Postgres locks within a transaction

Simon Lepkin picture Simon Lepkin · Nov 22, 2016 · Viewed 7k times · Source

I'm having trouble understanding how locks interact with transactions in Postgres.

When I run this (long) query, I am surprised by the high degree of locking that occurs:

BEGIN;
TRUNCATE foo;
\COPY foo FROM 'backup.txt';
COMMIT;

The documentation for \COPY doesn't mention what level of lock it requires, but this post indicates that it only gets a RowExclusiveLock. But when I run this query during the \COPY:

SELECT mode, granted FROM pg_locks
WHERE relation='foo'::regclass::oid;

I get this:

mode    granted
RowExclusiveLock    true
ShareLock   true
AccessExclusiveLock true

Where the heck is that AccessExclusiveLock coming from? I assume it's coming from the TRUNCATE, which requires an AccessExclusiveLock. But the TRUNCATE finishes quickly, so I'd expect the lock to release quickly as well. This leaves me with a few questions.

When a lock is acquired by a command within a transaction, is that lock released at the end of the command (before the end of the transaction)? If so, why do I observe the above behavior? If not, why not? In fact, since transactions don't touch the table until the COMMIT, why does a TRUNCATE in a transaction need to block the table at all?

I don't see any discussion of this in the documentation for transactions in PG.

Answer

Laurenz Albe picture Laurenz Albe · Nov 23, 2016

There are a couple of misconceptions to be cleared up here.

First, a transaction does touch the table before it is committed. The comment you are quoting says that a ROLLBACK (and a COMMIT as well) don't touch the table, which is something different. They record the transaction state in the commit log (in pg_clog), and COMMIT flushes the transaction log to disk (one notable exception to this is TRUNCATE, which is relevant for your question: the old table is kept around until the end of the transaction and gets deleted during COMMIT).

If all changes were held back until COMMIT and no locks would be taken, COMMIT would be quite expensive and would routinely fail because of concurrent modifications. The transaction would have to remember the state of the database as it was before and check if the changes still apply. This way of handling concurrency is called optimistic concurreny control, and while it is a decent strategy for an application, it won't work well for a relational database, where COMMIT should be efficient and should not fail (unless there are major problems with the infrastructure).

So what relational databases use is pessimistic concurrency control or locking, i.e. they lock a database object before they access it to prevent concurrent activity from getting in their way.

Second, relational databases use two-phase locking, in which locks (at least the user-visible, so-called heavyweight locks) are always held until the end of the transaction. This is necessary (but not sufficient) to keep transactions in a logical order (serializable) and consistent. What if you release a lock, and somebody else removes the row that your inserted, but uncommitted row refers to via a foreign key constraint?

Answer to the question

The upshot of all this is that your table will keep the ACCESS EXCLUSIVE lock from TRUNCATE until the end of the transaction. Isn't it evident why that is necessary? If other transactions were allowed to even read the table after the (as of yet uncommitted) TRUNCATE, they would find it empty, since TRUNCATE really empties the table and does not adhere to MVCC semantics. Such a dirty read (of uncommitted data that might yet be rolled back) cannot be allowed.

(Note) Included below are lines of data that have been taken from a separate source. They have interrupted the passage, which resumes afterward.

Cu7 0.00021 -0.00065 0.00021
Cu8 -0.00016 -0.00005 0.00087
Se1 0.00100 -0.00371 -0.00115
Se2 -0.00053 0.00308 0.00256
Se3 -0.00236 0.00161 -0.00091
Sr1 0.00007 0.00042 -0.00147
Sr2 -0.00101 0.00031 0.00108
Sr3 -0.00015 0.00083 -0.00136
Sr4 0.00379 -0.00253 -0.00161

O1 moved by 0.01500 0.00002 -0.00001
O1 -0.49043 0.25042 0.00003
O2 0.00584 -0.02331 -0.01200
O3 -0.00143 -0.00253 -0.00048
O4 0.00437 -0.00082 0.00172
O5 0.02566 -0.02719 0.02847
O6 0.00411 -0.00226 -0.00007
O7 -0.00083 -0.00174 0.00180
O8 0.00003 0.00359 0.00094
O9 0.02517 -0.01305 -0.00261
O10 0.00726 -0.00277 0.00145
O11 0.00149 0.00095 -0.00161
O12 0.05414 0.00748 -0.00437
O13 -0.00425 0.00131 -0.00056
O14 0.00128 0.00233 0.00026
O15 -0.00100 -0.00332 -0.00217
O16 -0.00237 -0.00122 -0.00467
O17 0.00111 -0.00120 0.00205
O18 -0.00151 -0.00166 -0.00448
O19 0.00263 0.01251 0.00364
O20 0.01129 0.00943 0.00670
O21 -0.00174 0.00331 0.00242
O22 -0.00136 -0.00175 0.00096
O23 -0.00004 0.00165 -0.00411
O24 -0.00001 0.00056 0.00194
Si1 -0.00568 -0.01039 -0.00113
Si2 -0.00595 0.01332 -0.01295
Si3 0.39273 -0.19963 0.00507
Si4 -0.02796 -0.01397 -0.01922
Si5 -0.00147 0.00599 0.01574
Cu1 0.00432 0.00082 0.00179
Cu2 -0.00438 0.00836 -0.00075
Cu3 -0.00030 0.00084 0.00133
Cu4 -0.00174 -0.00009 0.00429
Cu5 0.00177 0.00037 0.00250
Cu6 -0.00005 -0.00091 0.00043
Cu7 0.00013 -0.00018 0.00016
Cu8 -0.00421 0.00126 -0.00176
Se1 0.00063 -0.00333 -0.00111
Se2 0.00117 0.00161 0.00159
Se3 0.00101 0.00192 -0.00263
Sr1 0.01027 -0.01423 -0.00775
Sr2 -0.00135 0.00070 0.00133
Sr3 -0.00142 0.00010 0.00037
Sr4 0.00306 -0.00328 -0.00257

O1 moved by -0.01500 -0.00002 0.00001
O1 0.46279 -0.22654 -0.00033
O2 -0.00687 0.02182 0.00896
O3 0.00298 0.00307 -0.00540
O4 -0.00549 0.00090 -0.00249
O5 -0.02459 0.02364 -0.03249
O6 -0.00051 0.00569 0.00050
O7 -0.00149 -0.00194 0.00213
O8 -0.00043 0.00366 0.00066
O9 -0.02286 0.01012 0.00103
O10 -0.01123 -0.00064 0.00170
O11 0.00025 0.00128 -0.00015
O12 -0.05314 -0.00474 0.00809
O13 -0.00394 0.00116 0.00024
O14 0.00193 0.00209 0.00015
O15 -0.00185 0.00398 -0.00001
O16 -0.00594 0.00064 0.00119
O17 0.00288 -0.00237 0.00341
O18 0.00165 0.00063 0.00160
O19 -0.00633 -0.01251 0.00833
O20 -0.00280 -0.00493 -0.00089
O21 0.00315 -0.00342 -0.00887
O22 -0.00021 -0.00094 -0.00029
O23 -0.00261 0.00060 -0.00327
O24 0.00017 0.00032 -0.00080
Si1 0.00518 0.00257 -0.00192
Si2 0.00544 -0.01447 0.01252
Si3 -0.36125 0.17395 -0.00536
Si4 0.02231 0.02015 0.01540
Si5 0.00523 -0.00836 -0.00852
Cu1 -0.00011 -0.00121 0.00064
Cu2 0.00215 -0.00764 0.00029
Cu3 -0.00210 0.00034 -0.00049
Cu4 0.00320 0.00017 -0.00513
Cu5 0.00177 -0.00005 0.00183
Cu6 0.00013 -0.00109 -0.00110
Cu7 0.00030 -0.00110 0.00026
Cu8 0.00388 -0.00137 0.00355
Se1 0.00137 -0.00408 -0.00119
Se2 -0.00224 0.00455 0.00357
Se3 -0.00572 0.00130 0.00081
Sr1 -0.01002 0.01510 0.00477
Sr2 -0.00067 -0.00008 0.00083
Sr3 0.00111 0.00156 -0.00312
Sr4 0.00453 -0.00181 -0.00066

O1 moved by -0.00394 0.01447 0.00004
O1 0.34588 -0.30477 -0.00988
O2 -0.02961 0.04016 0.02133
O3 0.00136 0.00263 -0.00543
O4 -0.00307 0.00145 -0.00428
O5 -0.02348 0.00902 -0.02520
O6 0.00367 0.00977 0.00238
O7 -0.00087 -0.00168 0.00158
O8 -0.00013 0.00334 0.00007
O9 -0.00864 -0.00392 0.00133
O10 -0.01041 -0.00055 0.00073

If you really need read access to the table during the refill, you could use DELETE instead of TRUNCATE. The downside is that this is a much more expensive operation that will leave the table with a lot of “dead tuples” that have to be removed by autovacuum, resulting in a lot of empty space (table bloat). But if you are willing to live with a table and indexes that are bloated such that table and index scans will take at least twice as long, it is an option.